That’s why I was intrigued by two recent companion New York Times articles: “The Diplomats Can’t Save Us,” and “The Generals Can’t Either.” Together they paint a challenging picture for the future of United States foreign policy. Both articles deserve a full-read by all of us. A few highlights to whet your appetite:

From “The Diplomats Can’t Save Us:”

The president signaled early on that military might, not diplomatic deftness, was his thing. Soft power was for the birds. This worldview (in essence no more than Trump’s gut) has been expressed in a proposed cut of about 30 percent in the State Department budget as military spending soars; a push to eliminate some 2,300 jobs; the vacancy of many senior posts, including 20 of the 22 assistant secretary positions requiring Senate confirmation; unfilled ambassadorships — roughly 30 percent of the total — from Paris to New Delhi; and the brushoff of the department’s input in interagency debate and in pivotal decisions, like withdrawal from the Paris climate accord. Days are now marked by resignations, unanswered messages and idled capacity.

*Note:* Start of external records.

scandium [P6/mmm], Mg as a dilute alloying solute | ML-r²SCAN | heat of solution ΔH_sol from the pure element 0.0 eV
Fe3Ge [P6_3/mmc] | ML-r²SCAN (remark: without LO-TO splitting) | maximum zone-center phonon frequency (no LO-TO splitting) 290 cm-1
Sr3Ga in contact with a-ZrO2 | ML-r²SCAN (remark: a learned potential made the glass) | unrelaxed work of separation 3.0 J/m²
Pd8TlTe2 (100) [C2/m] | ML-RPBE | RPBE ΔE_ads(*H) -0.1 eV
Ti8ON7 (211) [Fm-3m] | ML-RPBE | RPBE ΔE_ads(*N) -1.0 eV
AgGaSnTe4 [I-4] | ML-r2SCAN+rVV10 | B0 31 GPa
WTeO6 (311) [Fm-3m] | ML-r2SCAN+rVV10 | surface energy per unit area 1.3 J/m²
aluminium(II) oxide (0001) [R3m] | ML-r2SCAN+rVV10 | surface energy per unit area 0.2 J/m²
In0.4375Ga0.5625As/In0.25Al0.75P on InAs(001) | ML-HSE06 with spin–orbit coupling (remark: this method failed a lab check) | electron barrier from the first layer into the second layer 0.6 eV
Si0.625Ge0.3125Sn0.0625/Si0.15625Ge0.84375 on Ge(001) | ML-HSE06 with spin–orbit coupling (remark: this method failed a lab check) | electron barrier from the first layer into the second layer 0.4 eV
La4IrSi [P2_1/m] | ML-r²SCAN | plasma energy ħω_p 2.0 eV
Ge10Sb12P8W5 [P42] | ML-TASK | estimated bandgap energy 0.4 eV
GaAs1−xPx (x = 0.75)/InxAl1−xAs (x = 0.5625) heterojunction, (001) orientation, at the in-plane lattice constant of InP | ML-HSE06 with spin–orbit coupling (remark: this method failed a lab check) | hole barrier from the first layer into the second layer 0.2 eV
In0.3125Al0.3125Ga0.375N/AlxGa1−xN (x = 0.5) heterojunction, (0001) orientation, at the in-plane lattice constant of In0.125Ga0.875N | ML-HSE06 with spin–orbit coupling (remark: this method failed a lab check) | hole barrier from the first layer into the second layer 0.3 eV
crystalline RuN in contact with a-Al2O3 | ML-r²SCAN (remark: a learned potential made the glass; this method failed a lab check) | Φm,eff 4.3 eV
InxGa1−xAs (x = 0.3125)/InAs1−xPx (x = 0.75) heterojunction, (001) orientation, at the in-plane lattice constant of InP | ML-HSE06 with spin–orbit coupling (remark: this method failed a lab check) | electron barrier from the first layer into the second layer 0.2 eV
NaBi4Mg2O4F9 [Cc] | ML-r²SCAN | average electron effective mass 0.7 m₀
Yb2Dy3Y3C2 [P31m] | ML-r²SCAN | enthalpy of formation -0.2 eV/atom
bismuth-molybdenum glass (78 at.% Bi and 22 at.% Mo) | ML-r²SCAN (remark: a learned potential made the glass; the modulus is about 15% above a fully relaxed glass's) | Young's modulus E 34 GPa
monoclinic PrCuS2 (110) on a tetragonal CuInS2 (110) substrate | ML-r2SCAN+rVV10 (remark: this method failed a lab check) | work of separation W_sep 0.9 J/m²
a-Y0.6Al0.4O1.09N0.27 deposited on 4H-SiC | ML-r2SCAN with hybrid band edges (remark: a learned potential made the glass; this method failed a lab check) | conduction-band offset ΔEc (insulator relative to the semiconductor) 0.3 eV
MgHg3S4 [P-43m] | ML-G0W0 with spin-orbit coupling | estimated bandgap energy 1.4 eV
P21.7Hf8O70.3 glass | ML-r2SCAN+rVV10 (remark: a learned potential made the glass) | mass density 3.9 g cm⁻³
Pnnm InS(100) on P42/mnm TiO2(100) | ML-r2SCAN+rVV10 (remark: this method failed a lab check) | work of separation W_sep 0.4 J/m²
Bi2SO5 [P-1] | ML-r2SCAN+U | shear modulus of elasticity 24 GPa
Sr6MnZn2Ga2P8 [P2] | ML-r2SCAN+rVV10 | enthalpy of formation -1.0 eV/atom
NaBa2ReO6 [Fm-3m], oxygen vacancy diffusion, ion charge: -2, path: the easiest | ML-r2SCAN on a learned potential's paths | activation energy for migration 1.0 eV
NaFe2AgSe2S2 [I-4] | ML-r²SCAN | average electron effective mass 3 m₀
a-Sc0.6Nb0.4O1.9 deposited on GaN | ML-r2SCAN with hybrid band edges (remark: a learned potential made the glass; this method failed a lab check) | conduction-band offset ΔEc (insulator relative to the semiconductor) 1.2 eV
LaBe2Al6Ga4Cu3O23 [Im-3] | ML-r²SCAN | enthalpy of formation -2.5 eV/atom
Mg2HgZnS4 [Pmn2_1], temperature: 300 | ML-r²SCAN | average LTC at 300 K excluding isotope scattering, from r2SCAN Boltzmann transport calculations 4 W/m·K
In9Cu2Si6Ir [P31m] | ML-r²SCAN | bulk resistivity at room temperature 44 μΩ·cm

From “The Generals Can’t Either:”

During a recent conference in Singapore, someone asked Secretary of Defense James Mattis whether, given President Trump’s withdrawal from the Trans-Pacific Partnership and the Paris climate agreement, we were “present at the destruction” of the America-led postwar order. In a twist on a remark by Abba Eban (often attributed to Churchill), the former general answered: “Bear with us. Once we have exhausted all possible alternatives, the Americans will do the right thing.”